Problem statement
Repeat the lines from the line with "trigonal] (film 17.2" to the line with "According to MACE-MPA-0" in the listing below, keeping both end lines and adding nothing.

Material shown
Computed values

PET-OMAD-S+D3(BJ) (machine-learned potential) run on tetragonal CuInBr4 [I-4, No. 82] finished: shear modulus (Hill average) = 8.75 GPa, Young's modulus (Hill average) = 22.56 GPa, elastic constant C11 = 23.50 GPa, elastic constant C12 = 14.45 GPa, elastic constant C13 = 14.99 GPa, elastic constant C33 = 24.53 GPa
PBEsol+DMFT run on monoclinic W2MoS6 [Cm, No. 8] finished: calculated band gap = 0.98 eV
MACE-MPA-0 (machine-learned potential) run on BaAgGa3 [I4mm], +0.8% biaxial strain in the (001) plane finished: energy relative to the unstrained cell = 0.510 meV/atom, mean in-plane stress, positive in tension = 0.431 GPa
DFT (LDA) run on cubic Na3SeF [Pm-3m, No. 221] finished: energy of formation = -1.78 eV/atom
BLYP run on hexagonal VTaCN [P-6m2, No. 187] finished: energy of formation = -0.80 eV/atom
DFT-PBEsol run on Hf2AlC MAX phase finished: volume = 16.3 Å³/atom
r2SCAN+rVV10 run on monoclinic CdSnO3 [C2/m, No. 12] finished: calculated smallest direct gap = 1.338 eV; vs experimental value: CdSnO3 (Pnma): band gap 3.0 eV (powder)
optPBE-vdW run on hexagonal LaAuGe [P-6m2, No. 187] finished: energy of formation = -0.86 eV/atom
DFT-PBEsol run on trigonal MgCdZnS3 [P3m1, No. 156] finished: bulk modulus = 64 GPa
DFT-PBEsol run on AlAs [P42/mnm] finished: volume = 24.1 Å³/atom; vs experimental value: AlAs (F-43m): volume 22.67 Å³/atom (diffraction)
HISS+SOC run on PtIn6 [P4/mmm] finished: calculated band gap = 0.00 eV
DFT-PBEsol run on hexagonal HfB2 finished: density of states within about 0.4 eV of the Fermi level = 0.095 states/eV per atom, Drude plasma energy (mean over directions) = 4.671 eV, Drude plasma energy (in the basal plane) = 4.752 eV, Drude plasma energy (along c) = 4.504 eV, resistivity times mean free path, ρλ (mean over directions) = 22.10 10⁻¹⁶ Ω m², resistivity times mean free path, ρλ (in the basal plane) = 21.30 10⁻¹⁶ Ω m²
PET-MAD-S 1.6 (machine-learned potential) run on tetragonal HfAuIn [P4/nmm, No. 129] finished: volume = 21.2 Å³/atom
PBEsol+D3 run on cubic CaMgSn [F-43m, No. 216] finished: volume = 28.8 Å³/atom; vs experimental value: CaMgSn (Pnma): volume 26.68 Å³/atom (diffraction)
DFT-HSE06 run on rhombohedral LiRuCl6 [R-3, No. 148] (remark: not the ground state) finished: volume = 23.7 Å³/atom
PBEsol on HSE06 bands+SOC run on AlB2N3 [Imm2], +1% biaxial strain in the (010) plane finished: electron mobility at 300 K (mean over directions) = 686.9 cm²/(V s), electron mobility at 300 K (in the strained plane, on average) = 709.1 cm²/(V s), electron mobility at 300 K (normal to the strained plane) = 642.5 cm²/(V s), hole mobility at 300 K (mean over directions) = 164.1 cm²/(V s), hole mobility at 300 K (in the strained plane, on average) = 234.9 cm²/(V s), hole mobility at 300 K (normal to the strained plane) = 22.64 cm²/(V s)
M06-SX run on Mg2Hg2SeS3 [Pm] finished: calculated band gap = 2.00 eV
DFT-PBEsol run on rhombohedral BaCaPCl [R3m, No. 160] finished: bulk modulus = 34 GPa
DFT-r2SCAN run on paramontroseite VO2 [Pnma], +1% biaxial strain in the (001) plane finished: density of states within about 0.4 eV of the Fermi level = 0.435 states/eV per atom, spin polarisation near the Fermi level = 99.96 %, largest spin moment on one atom = 0.930 μB, energy relative to the unstrained cell = 1.216 meV/atom, mean in-plane stress, positive in tension = 1.923 GPa
DFT-r2SCAN run on orthorhombic ordered Sc0.75In0.25N [Pmmm, No. 47], -2.4% equibiaxial strain in (010) finished: volume = 11.4 Å³/atom
DFT-PBEsol run on trigonal SnGeTiO6 [P312, No. 149], at the lattice parameters of SnGeSiO6 finished: calculated smallest direct gap = 3.075 eV
PET-OMat-S (machine-learned potential) run on orthorhombic MoPt2 [Immm, No. 71], -1.5% [100] uniaxial strain finished: volume = 15.3 Å³/atom; vs experimental value: unstrained MoPt2 (Immm): volume 14.77 Å³/atom (diffraction)
DFT-r2SCAN run on trigonal ordered Zr0.5Ti0.5 [P-3m1, No. 164], superlattice, 2/2 stacking finished: resistivity times mean free path, ρλ (along c) = 24.95 10⁻¹⁶ Ω m²
GAM run on cubic Ta2CrCo [Fm-3m, No. 225] finished: bulk modulus = 212 GPa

First-principles data

At the HISS level, NiRu$_{4}$Y$_{5}$(110) [P4/mmm, tetragonal] (film 9.5 angstroms in thickness) (remark: doubtful) shows a density of states N(E) averaged over approximately E$_{F}$ ± 0.2 eV of 0.590 states/eV per atom.
At the N12-SX level, RbAuCl$_{4}$ (rubidium tetrachloroaurate) [C2/c, monoclinic] shows a calculated largest eigenvalue gap in the neighborhood of the Fermi level of 3.507 eV and a calculated energy gap between occupied and unoccupied states of 3.507 eV. In experiments on it, the optical gap is 2.37 eV (layered ABX4 type, monoclinic, powder absorption spectroscopy).
According to DFT-PBEsol, InMgRhZr [F$\bar{4}$3m, cubic] (remark: doubtful) has a static dielectric constant ε$_{0}$ of 40.2.
At the DFT-HSE06 level, substitutional aluminum on the boron site (AlB) in tetragonal Sc$_2$Rh$_4$Cu$_2$B [I4/mmm, no. 139] (1/4 substitution) shows a ΔE$_{sub}$ of 1.46 eV.
At the PBEsol+SOC level, a 2D slab of F$_{6}$NiSn$_{2}$ [P$\bar{3}$, trigonal] (1L) shows a calculated band gap of 1.42 eV.
According to r²SCAN+D4, BiLuO$_{3}$(11$\bar{2}$0) [R3c, rhombohedral] (film 8.8 angstroms in thickness) has an IP of 5.85 eV.
At the DFT-PBEsol level, Fe incorporated on the Sc sublattice (Fe$_{\mathrm{Sc}}$) in C$_{3}$Sc$_{4}$ [I$\bar{4}$3d, cubic] (1 out of 16) shows a M$_{tot}$ per cell of 0.926 Bohr magnetons and a largest on-site spin moment of 0.798 Bohr magnetons.
According to DFT-HSE06, MoCo3Al2 [P4/mmm] has a density of states N(E) averaged over approximately E$_{F}$ ± 0.2 eV of 0.180 states/eV per atom.
At the DFT-r2SCAN level, Te incorporated on the Sb sublattice (Te$_{\mathrm{Sb}}$) in As$_{5}$Ga$_{6}$Sb [P3m1, trigonal] (1 out of 4) shows a length of lattice vector a of 4.067 Å, a cell length c of 20.05 Å, an average of the 4 shortest interatomic distances from the doping site of 2.697 Å and a relative change in volume per atom of 0.799 %.
At the rVV10 level, CF$_{3}$Sc$_{3}$ [R$\bar{3}$, rhombohedral] shows a calculated band gap of 0.00 eV.
According to DFT-r2SCAN, CsClF6 [R-3] has a ΔE$_{f}$ of -1.29 eV atom⁻¹.
At the PBEsol+D3 level, Ag$_{2}$I$_{6}$Te [P$\bar{3}$1m, trigonal] (remark: doubtful) shows a harmonic mean of the directional hole effective masses of 1.125 m_0.
At the DFT-HSE06 level, Mn incorporated on the Fe sublattice (Mn$_{\mathrm{Fe}}$) in Fe$_{2}$PdPtSi$_{2}$ [P4mm, tetragonal] (1 out of 8) (remark: doubtful: the cell isn't fully relaxed) shows a density of states N(E) averaged over approximately E$_{F}$ ± 0.4 eV of 0.301 states/eV per atom, a near-E$_{F}$ spin polarization of -14.69 %, a M$_{tot}$ per cell of 20.46 Bohr magnetons and a largest on-site spin moment of 3.788 Bohr magnetons.
According to DFT-HSE06, a (101)-oriented slab of Au$_{4}$Fe (~8 Å thick ({551} of the parent cubic lattice), outermost Au replaced by Cu) has a work function of 4.63 eV.
At the AM05 level, a neutral Ni vacancy defect (v$_{\mathrm{Ni}}$) (12-fold site) in Ni$_{2}$Si (dinickel silicide) [Pmmn, orthorhombic] (36-atom host supercell) shows a density of states N(E) averaged over approximately E$_{F}$ ± 0.4 eV of 0.456 states/eV per atom.
At the DFT-r2SCAN level, Al incorporated on the Zn sublattice (Al$_{\mathrm{Zn}}$) in Mo$_{3}$Zn [Pm$\bar{3}$n, cubic] (1 out of 8) shows a length of lattice vector a of 4.932 Å, an average of the 12 shortest interatomic distances from the doping site of 2.759 Å and a relative change in volume per atom of 0.135 %.
At the rev-vdW-DF2 level, hexagonal gallium telluride [P6$_{3}$/mmc, hexagonal] shows a density of states N(E) averaged over approximately E$_{F}$ ± 0.4 eV of 0.032 states/eV per atom.
At the DFT-PBEsol level, a neutral Zr vacancy defect (v$_{\mathrm{Zr}}$) (site 1 of 2) in Mo$_{3}$N$_{6}$TiZr$_{2}$ [P312, trigonal] (36 atoms per supercell, pure elements as reference) shows a formation enthalpy of 3.40 eV.
At the DFT-r2SCAN level, a neutral Rb vacancy defect (v$_{\mathrm{Rb}}$) (site 2 of 2) in O$_{3}$Rb$_{2}$Sn$_{2}$ [R$\bar{3}$m, rhombohedral] (28 atoms per supercell, pure elements as reference) shows a formation enthalpy of 2.93 eV.
According to DFT-r2SCAN, KAu$_2$PSe$_4$ [I222] has a median optical transition energy of 4.910 eV.
According to DFT-r2SCAN, a (101) slab of CuAlSe$_{2}$ (copper aluminum diselenide) [P4$_{2}$/m, tetragonal] (film 8.3 angstroms in thickness) has an IP of 5.89 eV.
According to PET-OMat-S+D3(BJ) (machine-learned potential), P incorporated on the S sublattice (P$_{\mathrm{S}}$) (site 5 of 7) in ordered W$_{0.6}$Mo$_{0.4}$S$_{1.4}$Se$_{0.6}$ [Cm, monoclinic] (1 out of 14) has a ΔE$_{sub}$ of 1.46 eV.
At the DFT-PBEsol level, Br incorporated on the Cl sublattice (Br$_{\mathrm{Cl}}$) in Cl$_{6}$Cs$_{2}$LiRh [P$\bar{3}$m1, trigonal] (1 out of 18) shows a ΔE$_{sub}$ of 0.31 eV.
According to r²SCAN-L, half-Heusler AsIrTi [F$\bar{4}$3m, cubic] has a ΔE$_{f}$ of -0.86 eV atom⁻¹.
According to DFT-r2SCAN, Ir$_{3}$PtRh$_{3}$ [R$\bar{3}$, rhombohedral] has a length of lattice vector a of 7.178 Å, a cell length c of 13.31 Å, a ρ of 18.13 g/cm3, a mean nearest-neighbour distance of 2.691 Å and a closest atom–atom distance of 2.682 Å.
At the DFT-r2SCAN level, HgLaPd$_{2}$Zn [F222, orthorhombic] shows a compression modulus of 91 GPa.
At the DFT-HSE06 level, S$_{3}$SbY(010) [P2$_{1}$/m, monoclinic] (film 12.2 angstroms in thickness) shows a surface energy of 0.43 J/m2.
At the DFT-HSE06 level, NiPd$_{2}$Sb$_{6}$(10$\bar{1}$0) [P$\bar{3}$1m, trigonal] (film 17.2 angstroms in thickness) shows a calculated band gap of 0.00 eV.
At the HISS+SOC level, AlGa$_{4}$InSb$_{6}$(010) [Cm, monoclinic] (film 6.5 angstroms in thickness) shows a calculated band gap of 1.21 eV.
According to MACE-MPA-0 (machine-learned potential), V substituting for Hf in HfTiNi2Ge4 [P4mm] (1 in 4) has a ΔE$_{sub}$ of 1.60 eV.
At the PET-OMat-S (machine-learned potential) level, a neutral native Zr interstitial (Zr$_{\mathrm{i}}$) in LiMn$_{2}$Se$_{6}$Zr [P$\bar{3}$m1, trigonal] (30 atoms per supercell, pure elements as reference) (remark: doubtful: it includes the strain energy of another functional's geometry) shows a formation enthalpy of -2.16 eV.
At the DFT-r2SCAN level, Co$_{4}$Fe$_{3}$NiPt$_{2}$ [P4mm, tetragonal] shows a length of lattice vector a of 2.809 Å and a cell length c of 15.39 Å.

Answer to this exercise
At the DFT-HSE06 level, NiPd$_{2}$Sb$_{6}$(10$\bar{1}$0) [P$\bar{3}$1m, trigonal] (film 17.2 angstroms in thickness) shows a calculated band gap of 0.00 eV.
At the HISS+SOC level, AlGa$_{4}$InSb$_{6}$(010) [Cm, monoclinic] (film 6.5 angstroms in thickness) shows a calculated band gap of 1.21 eV.
According to MACE-MPA-0 (machine-learned potential), V substituting for Hf in HfTiNi2Ge4 [P4mm] (1 in 4) has a ΔE$_{sub}$ of 1.60 eV.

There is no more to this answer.